At the end of its term, the Supreme Court signaled that it is evenly split on a key matter regarding religion. It stopped a liberal advance against religious liberty in the public square, but also refused to end a legal rule that is used by the Left to attack religious liberty.
You can’t sue someone in federal court for giving you a dirty look — you must have “standing” to sue. Basically, “standing” means you have to show that you were injured by the defendant, and also that a federal court can fix it.
There are tight limits on standing. The Supreme Court has long held that being a taxpayer doesn’t give you standing to sue the government just because you don’t like how they’re spending your money; that’s not a “concrete” injury. You can’t sue to stop policies you oppose just because the government is using your tax money.
That is, unless it’s about religion. In 1968, the liberal Warren Court carved out a narrow rule that if the government spends any money on something that involves faith, a person can be so offended that this creates a mental “injury” for which they can sue. This rule, from Flast v. Cohen, has been used to wound faith-based organizations in federal court ever since its inception. It’s a weapon of choice of the Left to purge the public square of all reference to God.
In the last week of its current term, the Supreme Court tried to have the Wisdom of Solomon in splitting the baby of Flast in two. In doing so they showed that this is no longer a liberal court, but neither is it a conservative one.
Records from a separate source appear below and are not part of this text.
Simulation summary

unmodified HfO₂(-111) in the monoclinic phase, ordered monolayer of the thiol C6H5F9S (R-SH → RS* + H*, R = 1H,1H,2H,2H-perfluorohexyl, H* on a surface anion) by rev-vdW-DF2 (remark: this kind of calculation missed its lab check; at one density or more, protons moved, so the layer isn't quite the equation's product) => packing density with the lowest energy per molecule (out of 2.29 and 3.44) 2.29 molecules/nm²
OH-covered am-InGaZnO₄ in a rearranged geometry, with 0.9 × 10¹⁴ OH/cm² replaced by Br, periodic surface cell, 1.16 nm² in area by r²SCAN+rVV10 (remark: one patch of a glass that a learned potential made) => mean Bader charge (added Br bonded to 1 In) -0.61 e, mean Br-In bond length (added Br bonded to 1 In) 2.556 Å
WO(OH)(g) dissociating to WO(g) and OH(g) by r²SCAN-D4//ωB97X-D3(BJ) (remark: not checked against measurements; a ground state's spin is unsure) => bond dissociation energy at 0 K 5.24 eV
bare (111) surface of Cu₂O, ordered monolayer of the sulfonic acid C4H10O3S (R-SO3H → RSO3* + H*, R = butyl, H* on a surface anion), molecules packed at 4.84 per nm², 3 to a cell by optB88-vdW on rev-vdW-DF2 geometries (remark: not checked against measurements; a non-stoichiometric surface may be more stable; not every molecule is bonded to the surface; protons moved, so the layer isn't quite the equation's product; includes a rearrangement of the surface) => reaction energy per molecule (from the uncoated surface and the gas, negative if favourable) -2.11 eV
gas-phase dissociative ionization e⁻ + Ru(allyl)Cl(CO)3 → Ru(allyl)Cl(CO)2⁺ + CO + 2 e⁻ by PBE0-D3(BJ)//ωB97X-D3(BJ) (remark: not checked against measurements) => thermochemical threshold energy at 0 K 9.77 eV
reaction HMe-amd* → Me-amd* + H* on Ni-terminated δ-Ni2Si(100) (axes b < a < c), HMe-amd: N,N'-dimethylacetamidine, Me-amd: N,N'-dimethylacetamidinate by r²SCAN+rVV10//rev-vdW-DF2 (remark: the same calculation in rev-vdW-DF2 missed its lab check) => activation barrier from the adsorbed reactant 0.92 eV, energy of the transition state relative to the gas-phase reactant -1.31 eV
near-surface diffusion of N deeper into Ni/Si-terminated NiSi(111), axes b < a < c, 1.3 N atoms/nm², from its most stable site up to 2.15 Å deep to that 2.15 to 4.3 Å deep by BEEF-vdW + harmonic transition-state theory on rescaled rev-vdW-DF2 geometries and vibrations (remark: not checked against measurements; a whole plane shifted sideways, so it may depend on the slab's size) => log10 of the rate constant in s⁻¹ (200 °C) -0.5, log10 of the rate constant in s⁻¹ (300 °C) 1.9, log10 of the rate constant in s⁻¹ (400 °C) 3.6
fcc Rh(111)/H (12.4 atoms/nm²)/fcc Rh(111) interface, stack order bottom → top, close-packed atomic rows parallel, both electrodes aligned by RPBE (remark: the same calculation in r2SCAN missed its lab check; an idealized interface) => work of separation (at the weakest cut) 2.18 J/m²
amorphous In-Ga-Zn oxide (In:Ga:Zn = 2:3:1), O atom (neighbours Ga at 1.87 Å (which has 3 O), Ga at 1.87 Å (4 O), Ga at 1.96 Å (4 O); 3.08 Å from the defect) at an O vacancy (charge +1; the missing O was bonded to 2 In and 2 Ga; nearest metals Ga at 1.8 Å, Ga at 2.1 Å, In at 2.2 Å, In at 2.5 Å and Zn at 3.3 Å) by HSE06 on r²SCAN geometries (remark: a learned potential made the glass; this form is never the stable one in HSE06) => net s spin on the atom (in its PAW sphere) 0.007 electrons, net p spin on the atom (in its PAW sphere) 0.033 electrons
cadmium–platinum neutral-atom pair in isolation, lowest electronic state found, interaction energy divided by the bare nuclear Coulomb repulsion by scalar-relativistic r²SCAN (remark: not checked against measurements) => screening function (0.9 Å apart) 0.00774, screening function (1 Å apart) 0.00544
4H-silicon carbide, Cᵢ, 4H polytype, charge -2, on the C site with 4 Si at 1.89 Å, atom: Si with 4 C at 1.70 to 1.89 Å, 1.7 Å from the defect by HSE06 ΔSCF on r²SCAN geometries (remark: such values missed their lab check; the frozen core may make Si's shifts 10 to 20% too large) => core-level Si 2p binding-energy shift (relative to the same site in the perfect crystal) -2.03 eV, core-level Si 2p binding-energy shift (relative to the mean over Si's sites in the perfect crystal) -2.01 eV
Be/F co-substituted rutile TiO₂ (1 Ti-site Be and 2 O-site F per 8 f.u.), Cm symmetry, lowest in energy of the configurations tested, zero-stress cell, axes as in ideal rutile (a ≤ b), single domain at constant strain and 0 K by LDA (remark: the same calculation in r2SCAN+rVV10 missed its lab check; the cell is polar, so this may be a frozen ferroelectric's response; undoped rutile TiO2 comes out much too soft) => mean static permittivity 77.3, static permittivity along a 79.9, static permittivity along b 67.8, static permittivity along c 84.3
carbon on the oxygen site with added fluorine near the interface of a-Al₂O₃ on a-InGaZnO₄, 2.8 Å into the a-InGaZnO₄ from interface 1 by HSE06 (remark: one site in one model) => net spin moment (charge state +4) 1 μB, largest Hirshfeld spin of one atom, on C (charge state +4) 0.33 μB
Sn_Si in the topmost plane of tetragonal WSi₂(112) (Si termination) by RPBE on rescaled rev-vdW-DF2 geometries (remark: the same calculation in rev-vdW-DF2 missed its lab check on pure metals) => substitution energy (Sn taken from solid α-Sn, Si returned to solid Si) -0.47 eV, segregation energy (from the like site 4.4 Å deep, negative if this site is favored) -2.65 eV
clean (110) surface of molybdenum, C atom (in C5H4; bonded to H and 2 C, and to 2 Mo of the surface; one of 2 alike) of the adsorbed product of the step C5H5* → C5H4* + H* (earlier: Cp is adsorbed alone), surface concentration Γ = 0.89 nm⁻² by r²SCAN on r²SCAN+rVV10 geometries (remark: the product may have lower forms) => Bader charge of C (ground state) -0.32 e, Bader charge of C (with the core hole, counting its charge) -1.28 e, adsorbate's gain of Bader electrons with the core hole (which overstates the charge transfer) 0.78
gaseous Rh(allyl)(CO), name: (allyl)(carbonyl)rhodium by B2GP-PLYP-D3(BJ)//ωB97X-D3(BJ) (remark: not checked against measurements) => vertical ionization energy 7.80 eV, adiabatic ionization energy 7.65 eV, vertical electron affinity 0.72 eV, adiabatic electron affinity 0.96 eV, anion vertical detachment energy 1.17 eV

DFT results

| formula | symmetry | system | functional | remark | ΔE_sub [eV] |
|---|---|---|---|---|---|
| ZrNi2Si2 | I4/mmm | Ta dopant on a Zr site (Ta_Zr), site fraction 1/5 | AM05 | doubtful: it includes the strain energy of another functional's geometry | 1.63 |
| Nb5As4 | I4/m | Sc substituting for Nb (12-fold site), 1 in 15 | r2SCAN | - | 0.50 |
| Ti4MoBi | C2/m | Sb dopant on a Bi site (Sb_Bi), site fraction 1/6 | PET-MAD-S 1.6 (machine-learned potential) | - | -0.91 |
| Ni | Fm-3m | Pb substituting for Ni, 1 in 27 | LDA | doubtful: it includes the strain energy of another functional's geometry | 1.27 |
{"formula": "copper zinc fluoride (CuZnF3)", "sg": "Cmcm", "case": "under 16 GPa", "xc": "PBE", "volume [Å³/atom]": 10.1}
{"formula": "Pd2Na", "sg": "P63/mmc", "xc": "PET-MAD-S 1.6 (machine-learned potential)", "volume [Å³/atom]": 17.7}
{"formula": "indium gallium aluminum nitride (InGaAlN3)", "sg": "P3m1", "xc": "RPBE", "volume [Å³/atom]": 13.0}
{"formula": "Re2S3Se", "sg": "P3m1", "xc": "PBE+D3(BJ)", "volume [Å³/atom]": 17.3}
{"formula": "ordered Sc0.5Al0.5N", "sg": "I4_1/amd", "case": "biaxially strained by -0.8% in the (001) plane", "xc": "PBEsol", "volume [Å³/atom]": 9.8}
{"formula": "Ge1 N2 O1 Si1", "sg": "P2_1", "case": "biaxially strained by -1% in the (100) plane", "xc": "LDA", "volume [Å³/atom]": 12.5}
{"formula": "strontium lead zirconium oxide (Sr2PbZrO6)", "sg": "Fm-3m", "xc": "PBE", "volume [Å³/atom]": 15.2}
{"formula": "yttrium indium fluoride (YInF6)", "sg": "P4/mmm", "case": "biaxially strained by +0.75% in the (110) plane", "xc": "r2SCAN+SOC", "volume [Å³/atom]": 19.3}
{"formula": "K2 Nb1 O6 Sb1", "sg": "P4/mmm", "xc": "PET-MAD-S 1.6+D3(BJ) (machine-learned potential)", "volume [Å³/atom]": 12.5}
{"formula": "copper titanium oxide (CuTiO2)", "sg": "R-3m", "case": "biaxially strained by +4.5% in the (0001) plane", "xc": "PET-OMat-S (machine-learned potential)", "volume [Å³/atom]": 12.2}
{"formula": "ZB GaAs", "case": "biaxially strained by +1% in the (110) plane", "xc": "PBEsol", "volume [Å³/atom]": 23.0, "lab value": "unstrained GaAs (F-43m): volume 22.59 Å³/atom (diffraction)"}
{"formula": "tungsten molybdenum selenide (W2MoSe9)", "sg": "Cmmm", "xc": "PET-OMAD-S (machine-learned potential)", "volume [Å³/atom]": 31.4}
{"formula": "tantalum molybdenum sulfide (TaMoS4)", "sg": "P-6m2", "case": "under 3 GPa", "xc": "PBE+D3(BJ)", "volume [Å³/atom]": 17.2}
{"formula": "HfSi2O6", "sg": "C2", "xc": "PET-OMAD-S (machine-learned potential)", "volume [Å³/atom]": 15.5}
{"formula": "Ti2CS MAX phase", "xc": "PET-OMAD-S (machine-learned potential)", "volume [Å³/atom]": 12.1, "lab value": "volume 12.49 Å³/atom (diffraction)"}
{"formula": "Pb2ZrHfO6", "sg": "P4/mmm", "xc": "PBE", "volume [Å³/atom]": 14.5}
{"formula": "monoclinic CoGe", "case": "biaxially strained by +2.4% in the (001) plane", "xc": "PET-MAD-S 1.6 (machine-learned potential)", "volume [Å³/atom]": 13.4}
{"formula": "NiAl7", "sg": "I4/mmm", "case": "+3.6% biaxial strain in the (001) plane", "xc": "MEAM (force field)", "volume [Å³/atom]": 15.7}
{"formula": "lithium vanadium oxide (LiVO3)", "sg": "R-3", "xc": "PBEsol", "volume [Å³/atom]": 9.6}
{"formula": "indium lead selenide (InPbSe2)", "sg": "P4/mmm", "xc": "AM05", "volume [Å³/atom]": 26.9}
{"formula": "ordered In0.5Ga0.5N", "sg": "P-4m2", "xc": "PBEsol", "volume [Å³/atom]": 13.3}
{"formula": "calcium zirconium carbide (CaZrC4)", "sg": "P2/m", "case": "ordered P-1 structure with 67% unlike-atom pairs", "xc": "PBEsol", "volume [Å³/atom]": 12.4}
{"formula": "copper gold bromide (CuAuBr2)", "sg": "R-3m", "xc": "PET-OMat-S (machine-learned potential)", "volume [Å³/atom]": 21.8}
{"formula": "gallium aluminum oxide (GaAlO3)", "sg": "Cm", "case": "biaxially strained by +2% in the (001) plane", "xc": "PBEsol", "volume [Å³/atom]": 10.3}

Simulation summary

With TASK, we obtain for LiOsAs2O6 [R3, No. 146] a total magnetic moment per atom of 0.30 μB per atom.
With PBEsol, we obtain for Zr2VN3 [Immm, No. 71] (+1% uniaxial strain along [100]) a total magnetic moment per atom of 0.19 μB per atom.
With r2SCAN+rVV10, we obtain for NbMn2Te6 [C2/m] (-0.8% biaxial strain in the (010) plane) a total magnetic moment per atom of 0.53 μB per atom.
With OFR2, we obtain for MnAg2Sn [Fm-3m] (on the lattice of MnPd2Sn) a total magnetic moment per atom of 1.01 μB per atom.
First-principles data

the (110) zinc-blende ZnSe surface [F-43m] (10.0 Å thick) was studied in r2SCAN meta-GGA, where its calculated smallest direct gap equals 2.320 eV. Experiment gives bulk ZnSe (F-43m) a band gap of 2.6 eV (300 K).

Within DFT (PBEsol), a sheet of WSe2 is found to have an ionization energy of 5.14 eV.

DFT results

According to PBE, a Mg atom occupying a Ti lattice site (15-fold site) in Ti₃Co₂NiSi₃ (Amm2, #38) (1 out of 12) has a substitution energy of 1.6 eV.

According to vdW-DF2, a Sb atom occupying a Ti lattice site in TiSn₂S₆ (P3̄m1, #164) (1 out of 4) (remark: doubtful: it includes the strain energy of another functional's geometry) has a substitution energy of 3.9 eV.

According to PBEsol, Ge substituting for Ga in GaAlO3 (R32) (25% Ge) (remark: doubtful: the moment doesn't fit the electron count, so bands are partly filled on this k-mesh) has a net spin moment of the cell of 0.706 μB and a largest spin moment on one atom of 0.244 μB.

At the PBEsol level, a MgZnSe₂(112̄0) slab (P3m1, #156) (8.2 Å thin film) shows an electron affinity of 3.7 eV.

According to HSE06@PBE, a sheet of In2SeS (R3m) (1 layer) has a calculated band gap of 2.5 eV.

According to PBEsol, a neutral Al-site vacancy (site 2 of 2) in Ga₂AlP₃ (P3m1, #156) (48-atom cell, μi = μi(pure element)) (remark: doubtful) has a formation energy of 4.6 eV.

At the PBE level, a Br atom occupying a Te lattice site in PbSnSeTe (R3m, #160) (1 out of 7) (remark: doubtful: it includes the strain energy of another functional's geometry) shows a substitution energy of -0.9 eV.

At the LDA level, a sheet of BP (P63/mmc) (1 layer) shows an electron affinity of 4.5 eV.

According to DFT-PBEsol, In₄Bi (P-3m1) (uniaxial strain ε = -1.6% along [1-100]) (remark: without LO-TO splitting) has a highest Γ-point phonon frequency of 117 cm^-1. According to PET-OMat-S (machine-learned potential), Sr₂Ru₄SiGe₃ (Amm2) has a bulk elastic modulus of 73 GPa. According to TASK, HfSiC₂ (P6₃mc) (at a pressure of 10 GPa) has a calculated energy gap of 1.6 eV. According to DFT-r2SCAN, InGa₃P₂Sb₂ (Pm) (uniaxial strain ε = -4.5% along [100]) has a lattice constant a of 6.501 Å, a unit cell dimension b of 4.162 Å, a unit cell dimension c of 7.356 Å, a crystallographic density Dx of 5.252 g/cc, a ⟨dNN⟩ of 2.444 Å and a shortest P nearest-neighbour distance of 2.361 Å. According to DFT-r2SCAN, GaPO2S2 (P1) has a heat of formation of -1.4 eV atom⁻¹. According to OFR2, MgHfPdIn (F-43m) (remark: doubtful) has an average electron speed at the Fermi level of 5.944 10⁵ m/s. At the DFT-HSE06 level, BaSrAg₂Ga₂ (P-3m1) (remark: without LO-TO splitting) shows a highest Γ-point phonon frequency of 142 cm^-1. According to DFT-PBEsol, CoPdAgIn (Pmmm) (remark: doubtful: it relaxed to a cell whose proportions differ from the given one's by over 8%) has a bulk elastic modulus of 147 GPa. According to PET-OMAD-S (machine-learned potential), In₅P₄Sb (I-4m2) (-2% (001) biaxial strain) (remark: without LO-TO splitting) has a highest Γ-point phonon frequency of 325 cm^-1. According to AM05, Hf2TaZr3N6 (R32) has a density of states within about 0.4 eV of the Fermi energy of 0.302 states/eV per atom. At the r2SCAN+rVV10 level, LiPtIn₂ (Fm-3m) shows a heat of formation of -0.6 eV atom⁻¹. According to PET-MAD-S 1.6 (machine-learned potential), HfNbCu (P4/nmm) has a bulk elastic modulus of 125 GPa. According to DFT-HSE06, C15 NbCr₂ (Fd-3m) (uniaxial strain ε = +2.4% along [110]) has a calculated energy gap of 0.0 eV. According to DFT-HSE06, In₂Al₂N₃Sb (Pm) has a mean atomic volume of 17 Å³ per atom. At the MS1 level, Sn₃Pb₃Si₂ (P3m1) (+1% (0001) biaxial strain) shows a density of states within about 0.2 eV of the Fermi energy of 0.173 states/eV per atom, an energy difference ΔE with respect to the unstrained lattice of 1.098 meV/atom and a half-trace of the in-plane stress tensor (compression negative) of 0.645 GPa. At the WC level, Mg₂MnHgTe₄ (P3m1) (remark: not the ground state) shows a mean atomic volume of 34 Å³ per atom.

In Hein v. Freedom From Religion Foundation, the foundation, a liberal anti-religion group, tried to use the Flast rule to have standing to sue the White House Office of Faith-Based Initiatives. The Court held 5-4, four conservatives plus the moderate Justice Kennedy, that Flast only applies to congressional budget items, and not to discretionary executive branch spending. But it was also clear that 5-4, four liberals plus Mr. Kennedy, that Flast would not be overruled.
Liberals wailed that not extending Flast undermines the separation of church and state, and said the Supreme Court has been taken over by the Right. For its own sake, the Right better not believe that.